Brief: When the word "MACE" shows up in a line of the records below, copy that line.

[Working data Boundary: Start]

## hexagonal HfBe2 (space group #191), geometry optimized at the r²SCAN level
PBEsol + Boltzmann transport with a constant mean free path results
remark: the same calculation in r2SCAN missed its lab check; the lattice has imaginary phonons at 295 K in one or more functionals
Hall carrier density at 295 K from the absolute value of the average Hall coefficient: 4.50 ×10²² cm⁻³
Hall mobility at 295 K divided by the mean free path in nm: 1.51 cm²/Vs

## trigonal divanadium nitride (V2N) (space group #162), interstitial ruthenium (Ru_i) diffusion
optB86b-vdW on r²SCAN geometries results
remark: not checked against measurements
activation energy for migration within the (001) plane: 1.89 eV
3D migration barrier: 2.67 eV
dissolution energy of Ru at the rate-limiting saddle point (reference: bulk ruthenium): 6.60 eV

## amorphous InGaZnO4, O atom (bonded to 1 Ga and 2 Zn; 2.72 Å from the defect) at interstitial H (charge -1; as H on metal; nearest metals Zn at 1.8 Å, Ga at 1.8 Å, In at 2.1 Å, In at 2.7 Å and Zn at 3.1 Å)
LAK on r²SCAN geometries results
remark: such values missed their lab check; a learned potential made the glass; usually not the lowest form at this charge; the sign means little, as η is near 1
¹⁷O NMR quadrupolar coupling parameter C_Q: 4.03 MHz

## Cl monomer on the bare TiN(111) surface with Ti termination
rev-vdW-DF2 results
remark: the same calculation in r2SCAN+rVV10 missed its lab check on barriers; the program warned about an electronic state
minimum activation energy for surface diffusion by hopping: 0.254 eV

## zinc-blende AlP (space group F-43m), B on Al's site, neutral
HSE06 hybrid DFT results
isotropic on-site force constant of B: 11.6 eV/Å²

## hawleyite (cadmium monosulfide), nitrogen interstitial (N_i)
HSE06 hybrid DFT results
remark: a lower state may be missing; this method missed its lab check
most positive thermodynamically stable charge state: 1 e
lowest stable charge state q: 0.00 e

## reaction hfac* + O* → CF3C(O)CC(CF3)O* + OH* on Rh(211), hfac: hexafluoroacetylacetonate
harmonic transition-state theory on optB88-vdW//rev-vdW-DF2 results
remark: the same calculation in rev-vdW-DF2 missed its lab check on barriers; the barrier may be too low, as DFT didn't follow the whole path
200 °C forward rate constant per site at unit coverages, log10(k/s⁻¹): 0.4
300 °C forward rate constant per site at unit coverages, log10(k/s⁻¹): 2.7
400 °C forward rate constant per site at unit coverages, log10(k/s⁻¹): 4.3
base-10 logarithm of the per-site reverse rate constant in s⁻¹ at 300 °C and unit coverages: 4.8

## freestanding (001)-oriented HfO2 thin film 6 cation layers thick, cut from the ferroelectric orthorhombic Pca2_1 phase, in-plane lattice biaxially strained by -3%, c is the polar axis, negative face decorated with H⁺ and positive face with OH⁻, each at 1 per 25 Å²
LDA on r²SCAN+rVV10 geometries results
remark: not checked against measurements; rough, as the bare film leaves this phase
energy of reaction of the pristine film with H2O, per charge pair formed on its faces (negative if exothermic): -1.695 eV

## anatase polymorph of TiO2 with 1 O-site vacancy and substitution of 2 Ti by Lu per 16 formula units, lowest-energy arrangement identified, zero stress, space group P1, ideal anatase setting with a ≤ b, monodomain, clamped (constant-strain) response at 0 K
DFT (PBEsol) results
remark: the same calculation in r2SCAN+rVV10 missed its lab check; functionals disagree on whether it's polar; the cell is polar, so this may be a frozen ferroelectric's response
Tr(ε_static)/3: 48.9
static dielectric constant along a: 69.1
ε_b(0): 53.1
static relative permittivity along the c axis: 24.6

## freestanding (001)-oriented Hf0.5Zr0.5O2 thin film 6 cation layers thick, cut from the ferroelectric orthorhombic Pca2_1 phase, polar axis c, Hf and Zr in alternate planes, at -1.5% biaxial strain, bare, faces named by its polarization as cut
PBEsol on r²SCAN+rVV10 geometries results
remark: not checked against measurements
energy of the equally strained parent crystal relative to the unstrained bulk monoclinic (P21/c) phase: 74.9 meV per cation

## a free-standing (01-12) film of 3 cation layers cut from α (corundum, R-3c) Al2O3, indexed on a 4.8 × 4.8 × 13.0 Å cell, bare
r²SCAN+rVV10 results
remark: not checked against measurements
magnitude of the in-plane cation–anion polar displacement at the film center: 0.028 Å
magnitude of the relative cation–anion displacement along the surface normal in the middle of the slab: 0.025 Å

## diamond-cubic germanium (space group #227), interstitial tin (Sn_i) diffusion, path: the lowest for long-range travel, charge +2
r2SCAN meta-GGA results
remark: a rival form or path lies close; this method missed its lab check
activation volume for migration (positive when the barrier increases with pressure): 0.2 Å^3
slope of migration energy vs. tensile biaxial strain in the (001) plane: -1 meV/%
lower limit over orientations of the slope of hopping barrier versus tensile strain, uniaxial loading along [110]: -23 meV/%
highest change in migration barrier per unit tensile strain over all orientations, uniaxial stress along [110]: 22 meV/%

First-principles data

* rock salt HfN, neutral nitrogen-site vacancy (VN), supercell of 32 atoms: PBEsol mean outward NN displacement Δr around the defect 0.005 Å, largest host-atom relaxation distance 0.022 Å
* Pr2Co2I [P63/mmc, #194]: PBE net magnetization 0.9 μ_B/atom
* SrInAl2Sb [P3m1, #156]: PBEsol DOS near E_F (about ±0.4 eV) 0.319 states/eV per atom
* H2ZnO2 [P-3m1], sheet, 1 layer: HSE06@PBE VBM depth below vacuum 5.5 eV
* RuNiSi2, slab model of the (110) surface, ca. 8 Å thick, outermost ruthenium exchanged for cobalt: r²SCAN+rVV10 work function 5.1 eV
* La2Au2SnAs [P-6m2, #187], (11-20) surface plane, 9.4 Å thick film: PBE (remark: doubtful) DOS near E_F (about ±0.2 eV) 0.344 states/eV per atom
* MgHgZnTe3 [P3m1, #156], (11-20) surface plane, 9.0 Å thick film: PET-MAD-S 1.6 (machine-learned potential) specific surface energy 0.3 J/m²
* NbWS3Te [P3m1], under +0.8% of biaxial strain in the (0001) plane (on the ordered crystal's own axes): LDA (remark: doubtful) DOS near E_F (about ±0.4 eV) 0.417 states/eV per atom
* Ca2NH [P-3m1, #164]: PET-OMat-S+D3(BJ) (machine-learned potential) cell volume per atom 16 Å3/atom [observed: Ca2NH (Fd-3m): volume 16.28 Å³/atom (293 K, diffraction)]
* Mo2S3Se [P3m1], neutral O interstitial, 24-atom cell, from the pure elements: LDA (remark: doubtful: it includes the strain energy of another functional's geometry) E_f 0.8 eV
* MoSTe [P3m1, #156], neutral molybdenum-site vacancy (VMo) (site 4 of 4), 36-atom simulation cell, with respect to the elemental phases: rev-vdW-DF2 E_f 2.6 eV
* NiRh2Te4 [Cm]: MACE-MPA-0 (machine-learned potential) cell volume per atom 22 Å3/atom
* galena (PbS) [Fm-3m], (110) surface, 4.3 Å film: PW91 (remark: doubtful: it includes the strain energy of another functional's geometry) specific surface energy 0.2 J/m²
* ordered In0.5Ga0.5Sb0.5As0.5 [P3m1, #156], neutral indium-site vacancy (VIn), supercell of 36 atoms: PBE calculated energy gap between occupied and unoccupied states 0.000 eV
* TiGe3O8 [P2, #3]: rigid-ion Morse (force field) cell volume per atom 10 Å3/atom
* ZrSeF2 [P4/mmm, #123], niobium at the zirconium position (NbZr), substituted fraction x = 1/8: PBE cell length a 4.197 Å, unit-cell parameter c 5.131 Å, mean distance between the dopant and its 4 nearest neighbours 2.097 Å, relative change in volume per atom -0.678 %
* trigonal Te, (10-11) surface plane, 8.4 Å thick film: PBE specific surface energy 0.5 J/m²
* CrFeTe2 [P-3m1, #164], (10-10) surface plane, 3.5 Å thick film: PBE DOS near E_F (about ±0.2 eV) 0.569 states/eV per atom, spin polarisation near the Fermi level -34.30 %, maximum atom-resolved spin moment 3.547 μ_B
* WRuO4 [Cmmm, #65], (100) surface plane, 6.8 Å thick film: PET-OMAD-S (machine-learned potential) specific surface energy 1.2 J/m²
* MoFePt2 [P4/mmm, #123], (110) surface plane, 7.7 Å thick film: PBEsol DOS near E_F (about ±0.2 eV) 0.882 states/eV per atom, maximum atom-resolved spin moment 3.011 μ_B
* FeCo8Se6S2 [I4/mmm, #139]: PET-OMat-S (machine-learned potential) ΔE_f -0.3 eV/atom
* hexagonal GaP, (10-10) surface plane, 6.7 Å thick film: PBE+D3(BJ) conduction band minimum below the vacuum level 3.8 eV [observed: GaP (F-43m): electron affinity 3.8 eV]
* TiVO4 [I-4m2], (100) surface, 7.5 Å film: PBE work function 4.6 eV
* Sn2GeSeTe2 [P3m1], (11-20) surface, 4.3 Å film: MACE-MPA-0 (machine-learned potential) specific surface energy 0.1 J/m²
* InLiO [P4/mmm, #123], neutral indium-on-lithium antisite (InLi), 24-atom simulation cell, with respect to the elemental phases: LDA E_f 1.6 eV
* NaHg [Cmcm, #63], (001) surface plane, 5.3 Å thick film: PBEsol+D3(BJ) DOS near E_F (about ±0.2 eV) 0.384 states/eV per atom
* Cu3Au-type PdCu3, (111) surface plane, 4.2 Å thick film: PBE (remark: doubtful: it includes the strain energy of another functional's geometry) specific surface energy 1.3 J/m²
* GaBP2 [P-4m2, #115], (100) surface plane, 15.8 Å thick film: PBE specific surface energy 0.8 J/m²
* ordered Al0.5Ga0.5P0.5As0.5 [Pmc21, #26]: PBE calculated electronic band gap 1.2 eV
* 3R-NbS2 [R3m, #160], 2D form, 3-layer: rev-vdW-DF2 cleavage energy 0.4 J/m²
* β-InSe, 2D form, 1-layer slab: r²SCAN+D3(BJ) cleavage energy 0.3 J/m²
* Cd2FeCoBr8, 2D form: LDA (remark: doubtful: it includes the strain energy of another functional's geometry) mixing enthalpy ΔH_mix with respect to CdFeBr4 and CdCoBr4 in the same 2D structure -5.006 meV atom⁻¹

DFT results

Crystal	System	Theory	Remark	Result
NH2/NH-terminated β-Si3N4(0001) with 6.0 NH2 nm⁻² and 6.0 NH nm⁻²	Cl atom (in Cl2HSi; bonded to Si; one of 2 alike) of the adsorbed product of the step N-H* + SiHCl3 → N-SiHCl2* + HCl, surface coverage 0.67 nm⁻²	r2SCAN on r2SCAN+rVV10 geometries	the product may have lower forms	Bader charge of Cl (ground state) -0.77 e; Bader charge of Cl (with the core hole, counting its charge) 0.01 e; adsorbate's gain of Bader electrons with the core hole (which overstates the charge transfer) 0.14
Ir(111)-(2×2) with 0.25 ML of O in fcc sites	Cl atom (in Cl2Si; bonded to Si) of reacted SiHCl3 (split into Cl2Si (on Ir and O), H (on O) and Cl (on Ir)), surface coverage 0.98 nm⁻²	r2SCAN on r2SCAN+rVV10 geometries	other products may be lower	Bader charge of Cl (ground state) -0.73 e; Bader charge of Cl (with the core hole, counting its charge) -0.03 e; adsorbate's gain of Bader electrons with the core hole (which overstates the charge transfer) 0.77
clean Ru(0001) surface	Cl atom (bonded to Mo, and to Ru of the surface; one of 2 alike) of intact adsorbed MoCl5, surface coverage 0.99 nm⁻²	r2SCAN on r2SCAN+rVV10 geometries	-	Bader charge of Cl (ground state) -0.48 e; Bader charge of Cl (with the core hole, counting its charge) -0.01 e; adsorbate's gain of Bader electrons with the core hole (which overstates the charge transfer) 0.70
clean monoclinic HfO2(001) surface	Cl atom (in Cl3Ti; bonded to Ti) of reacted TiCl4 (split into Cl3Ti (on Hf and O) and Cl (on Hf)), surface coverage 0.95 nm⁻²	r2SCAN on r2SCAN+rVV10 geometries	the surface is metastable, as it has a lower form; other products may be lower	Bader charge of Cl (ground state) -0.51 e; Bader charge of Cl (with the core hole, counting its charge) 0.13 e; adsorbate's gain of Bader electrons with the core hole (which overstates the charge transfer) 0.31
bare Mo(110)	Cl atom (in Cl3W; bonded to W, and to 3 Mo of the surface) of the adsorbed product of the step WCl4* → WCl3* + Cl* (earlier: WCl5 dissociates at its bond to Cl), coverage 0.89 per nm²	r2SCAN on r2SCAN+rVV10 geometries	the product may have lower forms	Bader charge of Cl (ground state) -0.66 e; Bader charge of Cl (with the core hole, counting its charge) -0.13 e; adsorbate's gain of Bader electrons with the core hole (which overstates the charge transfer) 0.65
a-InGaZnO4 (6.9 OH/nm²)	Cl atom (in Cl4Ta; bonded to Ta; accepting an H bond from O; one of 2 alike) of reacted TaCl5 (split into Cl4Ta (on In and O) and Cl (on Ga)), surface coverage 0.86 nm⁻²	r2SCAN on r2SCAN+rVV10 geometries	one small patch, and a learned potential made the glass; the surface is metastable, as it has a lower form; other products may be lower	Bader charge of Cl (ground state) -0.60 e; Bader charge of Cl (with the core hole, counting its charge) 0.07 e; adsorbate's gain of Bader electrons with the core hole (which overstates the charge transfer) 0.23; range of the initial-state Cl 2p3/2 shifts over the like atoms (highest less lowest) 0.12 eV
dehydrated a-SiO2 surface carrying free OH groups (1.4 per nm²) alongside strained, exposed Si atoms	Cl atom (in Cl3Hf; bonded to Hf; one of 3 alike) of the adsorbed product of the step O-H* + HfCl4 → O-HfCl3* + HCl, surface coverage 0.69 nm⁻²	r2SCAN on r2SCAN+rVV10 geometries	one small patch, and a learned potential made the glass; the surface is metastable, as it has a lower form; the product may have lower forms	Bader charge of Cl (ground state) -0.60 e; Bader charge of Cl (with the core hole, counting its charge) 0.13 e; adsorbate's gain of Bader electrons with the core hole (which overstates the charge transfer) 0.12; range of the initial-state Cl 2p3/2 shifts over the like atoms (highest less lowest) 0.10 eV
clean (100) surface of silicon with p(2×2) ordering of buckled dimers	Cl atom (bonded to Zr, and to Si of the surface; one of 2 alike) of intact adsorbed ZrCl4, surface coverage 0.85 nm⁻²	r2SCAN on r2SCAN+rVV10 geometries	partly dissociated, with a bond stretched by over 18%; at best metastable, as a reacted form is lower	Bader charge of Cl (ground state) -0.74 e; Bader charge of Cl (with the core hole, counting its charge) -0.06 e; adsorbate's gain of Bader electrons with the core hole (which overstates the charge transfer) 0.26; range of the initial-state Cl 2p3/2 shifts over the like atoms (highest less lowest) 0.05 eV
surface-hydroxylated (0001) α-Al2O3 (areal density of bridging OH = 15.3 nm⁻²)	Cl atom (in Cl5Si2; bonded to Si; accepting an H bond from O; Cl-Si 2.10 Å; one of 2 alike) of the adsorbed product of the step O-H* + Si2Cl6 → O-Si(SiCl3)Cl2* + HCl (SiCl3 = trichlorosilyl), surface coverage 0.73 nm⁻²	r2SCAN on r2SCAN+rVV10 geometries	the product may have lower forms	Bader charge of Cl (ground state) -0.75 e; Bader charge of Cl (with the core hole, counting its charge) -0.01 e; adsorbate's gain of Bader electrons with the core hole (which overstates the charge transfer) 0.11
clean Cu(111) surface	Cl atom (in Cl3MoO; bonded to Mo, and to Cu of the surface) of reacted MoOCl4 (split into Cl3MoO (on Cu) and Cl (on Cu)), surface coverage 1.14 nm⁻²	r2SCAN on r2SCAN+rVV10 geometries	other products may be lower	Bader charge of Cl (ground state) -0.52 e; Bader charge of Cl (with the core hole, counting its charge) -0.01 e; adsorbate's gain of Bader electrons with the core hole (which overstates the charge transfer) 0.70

[Working data Boundary: End]

Exercise output:
* NiRh2Te4 [Cm]: MACE-MPA-0 (machine-learned potential) cell volume per atom 22 Å3/atom
* Sn2GeSeTe2 [P3m1], (11-20) surface, 4.3 Å film: MACE-MPA-0 (machine-learned potential) specific surface energy 0.1 J/m²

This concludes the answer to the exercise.